Free Press and the Media Mobilizing Project, which filed appeals in the U.S. Court of Appeals for the 1st and 3rd circuits in 2011 of the 2010 open Internet order, told us Friday they don't intend to appeal. Public Knowledge, which didn't file an appeal last time, didn't comment. The American Cable Association, CTIA, NCTA, USTelecom, AT&T and Comcast didn't comment Friday about their plans.

Free Press Policy Director Matt Wood said he doesn’t expect appeals to be filed in six circuits as was the case in 2011 after the FCC's last net neutrality order, which was eventually overturned by the U.S. Court of Appeals for the D.C. Circuit. “I don’t think people will try all that hard to move it out of" the D.C. Circuit, he said. That court has thrown out two net neutrality orders, Wood noted. But net neutrality supporters can point to the fact that this year’s order dealt with the main concern raised by the court by reclassifying broadband as a common carrier service, he said. The court had objected to the agency imposing common carriage restrictions on broadband when ISPs were not classified as common carriers, Wood said.

Federal Register​ publication of the Title II order will be a punctuation mark announcing the successive phases of the policy wars,” said former Commissioner Robert McDowell, now at Wiley Rein. “The next battles will be fought in the courts and Congress. In the meantime, the commission will be under further political pressure to expand its reach beyond the Byzantine text of the order through enforcement proceedings and further rulemakings."

Doug Brake, telecom policy analyst at the Information Technology and Innovation Foundation, said with publication the “momentum” on net neutrality will move from Capitol Hill to the courts. “The possibility for a bipartisan solution from the Hill remains, but I worry that door will start closing fast once the lawsuits start to proceed,” Brake said. “A sharply worded stay may well cause those Republicans skeptical of any net neutrality rules to walk. Anyone interested in a real, lasting solution instead of scoring political points should be in favor of a legislative grant of authority over the commission's order.”

The 150,000-word order is not the agency’s “best work,” said Larry Downes, project director at the Georgetown Center for Business and Public Policy. “Caught between an order that was based on the ‘roadmap’ provided by the Verizon court, rumored to be largely done, and the surprise demand from the White House for a full Title II solution, the agency must have worked non-stop to get the new order written, and it shows.” The FCC must be fully aware of the legal risk faced by the order, Downes said.

We're just waiting to see who files and what circuit court this lands in,” said Michael Calabrese, director of New America Foundation’s Wireless Future Project. The public interest groups will then need to decide how to intervene, he said. “I anticipate that we’ll be part of a group of intervenors” but it’s hard to say too much at this early date, he said.

Wood expects industry groups to seek a stay of the order “only because we expect the ISPs to try to use every trick in the book.” Stays are “very, very hard to get,” Fletcher Heald attorney Harry Cole said.
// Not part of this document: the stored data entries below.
First-principles data

| compound | space group | case | functional | remark | result |
|---|---|---|---|---|---|
| SnCoMnTi | F-43m, no. 216 | - | DFT-r2SCAN | - | cell parameter a 6.023 Å |
| ScGeTe | - | slab model of the (100) surface, thickness t ≈ 10 Å (ordered-cell indices), Se substitution at the outermost Te sites | BLYP | - | work function 3.88 eV |
| CaSb2S4 | P1, no. 1 | - | WC | - | calculated largest spacing between adjacent energy levels near the Fermi level 1.142 eV; calculated electronic gap between occupied and empty levels 1.142 eV |
| PtLaBN | P4/nmm, no. 129 | Y_La, 1 out of 8 | r2SCAN+SOC | - | DOS within ~0.4 eV of EF 0.272 states/eV per atom |
| ordered Cd0.5Zn0.5S0.75Te0.25 | R3m, no. 160 | I_Te, 1 out of 4 | DFT-PBEsol | - | calculated electronic gap between occupied and empty levels 0.000 eV |
| Sr2GeO4 (strontium orthogermanate) | P21/c, no. 14 | Pd_Ge, 1 out of 4 | DFT-PBEsol | - | cell parameter a 5.819 Å; lattice constant b 7.229 Å; unit cell dimension c 11.07 Å; mean dopant-site bond length (CN = 4) 1.921 Å; per-atom volume change ΔV/V0 1.087 % |
| Ti4La3SrO12 | Pmm2, no. 25 | V_La^0 (site 1 of 3), 40 atoms per supercell | DFT-r2SCAN | - | DOS within ~0.4 eV of EF 0.278 states/eV per atom |
| Mo3NbS8 | Cm, no. 8 | nanosheet, number of layers: 1 | rev-vdW-DF2 | doubtful: it includes the strain energy of another functional's geometry | ΔHf -1.04 eV/atom |
| (11-20) CuKTe surface | P-6m2, no. 187 | 6.6 Å slab | HLE16 | - | EA 2.48 eV |
| Ir5WTi6 | Cmmm, no. 65 | V_Ir^0 (site 1 of 3), 36 atoms per supercell | r2SCAN+SOC | - | DOS within ~0.4 eV of EF 0.650 states/eV per atom |
| Na2AgTlF6 | R3 | neutral Tl interstitial, 30-atom cell, from the pure elements | MACE-MPA-0 (machine-learned potential) | - | formation energy -0.07 eV |
| Na2AgCl3 | Fmmm | - | DFT-PBEsol | - | cell parameter a 5.537 Å; lattice constant b 5.538 Å; unit cell dimension c 16.59 Å; theoretical density 3.397 g/cm³; average distance from each atom to its closest neighbor 2.732 Å; average distance from Ag to its 6 nearest neighbors 2.757 Å |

Computed values

| Formula | Symmetry | Functional | Atomic volume [Å3/atom] |
|---|---|---|---|
| Sc6Rh2Au | Immm, No. 71 | r²SCAN | 20.3 |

First-principles data

crystal	symmetry	method	HSE06 volume deformation potential of the minimum direct band gap [eV]
NbReO6	P-1	HSE06 under pressure (with r²SCAN+rVV10's cells and pressures)	1.76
Simulation summary

MoRu3 (space group P63/mmc), (0001) surface, 8.6 Å film | PBE | density of states within about 0.2 eV of the Fermi level 1.027 states/eV per atom
TaP4 (space group C2/c) | PBE | density of states within about 0.2 eV of the Fermi level 0.376 states/eV per atom
AlCu(11-20) slab (space group R-3m, No. 166), 5.5 Å film | LDA (remark: doubtful) | density of states within about 0.2 eV of the Fermi level 0.415 states/eV per atom
CoNiSi4(1 0 0) slab (space group Pmmn, No. 59), 7.5 Å film | PBEsol | density of states within about 0.2 eV of the Fermi level 0.408 states/eV per atom
Zr3Si2, (100) film, about 11 Å thick, with As for the outermost Si | r²SCAN | density of states within about 0.2 eV of the Fermi level 0.865 states/eV per atom
ordered Sn0.5Ge0.5Se2 (space group P2/m, No. 10) | LDA (remark: doubtful) | density of states within about 0.2 eV of the Fermi level 0.170 states/eV per atom
PdNiGeSi(0 0 1) slab (space group P2_1/m, No. 11), 18.0 Å film | r2SCAN+rVV10 | density of states within about 0.2 eV of the Fermi level 0.343 states/eV per atom
L10 NiFe(1 0 1) slab (space group P4/mmm, No. 123), 10.3 Å film | LDA | density of states within about 0.2 eV of the Fermi level 0.921 states/eV per atom | spin polarisation near the Fermi level -60.54 % | largest spin moment on one atom 2.759 μB
W2MoSi6(1 0 0) slab (space group C2/m, No. 12), 3.9 Å film | PBEsol | density of states within about 0.2 eV of the Fermi level 0.854 states/eV per atom
AgAl3(0 0 1) slab (space group C2/m, No. 12), 5.0 Å film | vdW-DF-cx (remark: doubtful) | density of states within about 0.2 eV of the Fermi level 0.364 states/eV per atom
SrZn2Ag (space group P4/mmm), (110) surface, 12.1 Å film | PBE | density of states within about 0.2 eV of the Fermi level 0.496 states/eV per atom
ordered Mo0.5W0.5Si2(1 0 0) slab (space group P4/nmm, No. 129), 4.8 Å film | PBE | density of states within about 0.2 eV of the Fermi level 0.871 states/eV per atom
MnFePdNi (space group Pmm2) | LDA | density of states within about 0.2 eV of the Fermi level 0.978 states/eV per atom | mean Fermi velocity 2.819 10⁵ m/s | spin polarisation near the Fermi level -36.56 % | largest spin moment on one atom 3.171 μB
TaRe (space group Cmmm), (100) surface, 6.3 Å film | PBE | density of states within about 0.2 eV of the Fermi level 0.819 states/eV per atom
C49 TiSi2 (space group Cmcm), (100) surface, 7.0 Å film | PBE | density of states within about 0.2 eV of the Fermi level 0.594 states/eV per atom
GeSiCSn(11-20) slab (space group P3m1, No. 156), 5.6 Å film | PBEsol | density of states within about 0.2 eV of the Fermi level 0.323 states/eV per atom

* Na2NiO2 in Cmc21, at 300 K: r2SCAN+U lattice thermal conductivity along the a axis within a single 100 nm grain 18 W/(m·K), lattice contribution to the thermal conductivity along b within one grain of size 100 nm 3.4 W/(m·K), intragranular κ_lat along the c axis (grain size 100 nm) 3.0 W/(m·K)
* Ba3Sc2TeO9 in P63mc, No. 186, at 600 K: DFT (r2SCAN) lattice thermal conductivity along the a axis within a single 100 nm grain 1.5 W/(m·K), lattice contribution to the thermal conductivity along b within one grain of size 100 nm 1.5 W/(m·K), intragranular κ_lat along the c axis (grain size 100 nm) 1.1 W/(m·K)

| Crystal | Symmetry | Functional | Free path beyond which half of the heat is carried at 300 K by the Boltzmann equation in r2SCAN+U [nm] | Share of the heat-carrying phonons' scattering that is by four-phonon collisions at 300 K by the Boltzmann equation in r2SCAN+U [%] |
|---|---|---|---|---|
| GdMoO₄Cl | C2/m, monoclinic | r²SCAN+U | 14.7 | 21.9 |
| SrCu(PO₄)F | P2₁2₁2₁, orthorhombic | r²SCAN+U | 6.7 | 15.3 |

Compound & Symmetry & Method & Remark & Highest optical phonon frequency at Γ [cm-1] \\
\hline
InAlAsP & Pmm2 & DFT (PBEsol) & without LO-TO splitting & 399 \\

{"compound": "HfZrNb2Sn2", "space_group": "I4mm", "system": "Sb substituting for Sn (next to 4 Hf, 4 Nb and 1 Zr), 1 in 10", "method": "HSE06 hybrid DFT", "electronic density of states near the Fermi level (within about 0.4 eV) [states/eV per atom]": 0.386}
{"compound": "Pt3Sn4", "space_group": "R-3m", "system": "neutral Pt vacancy (next to 1 Pt and 7 Sn), 28-atom cell", "method": "HSE06 hybrid DFT", "electronic density of states near the Fermi level (within about 0.4 eV) [states/eV per atom]": 0.305}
Computed values

amorphous InGaZnO4 with a low mass density of 5.24 g cm⁻³, Ga atom (with a share of the trapped electrons; neighbours O at 1.85, 1.91 and 1.93 Å; nearest metal In at 2.60 Å; 2.54 Å from the defect) at interstitial H (charge -1; as a hydroxyl; nearest metals Ga at 2.5 Å, In at 2.6 Å, In at 2.8 Å, In at 2.8 Å and In at 3.1 Å) / r2SCAN ΔSCF (remark: not checked against measurements; a learned potential made the glass; metals trap two of the electrons, and in HSE06 such forms are almost never as stable as charge +1; without the cell's charged background, about 0.2 eV higher per unit of positive charge) / core-level Ga 2p binding-energy shift (relative to its element's mean in the defect-free film): -0.13 eV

A petitioner needs to show it can ultimately prevail in the appeal and that the order would cause “irreparable harm -- which is a very tough standard,” he said.

"The Federal Register publication just marks the beginning of the judicial phase of what likely will be a long fight over many aspects of the FCC's order,” Randolph May, president of the Free State Foundation, said. “I hope the end result is another judicial setback for the agency, and I think that is the most likely result."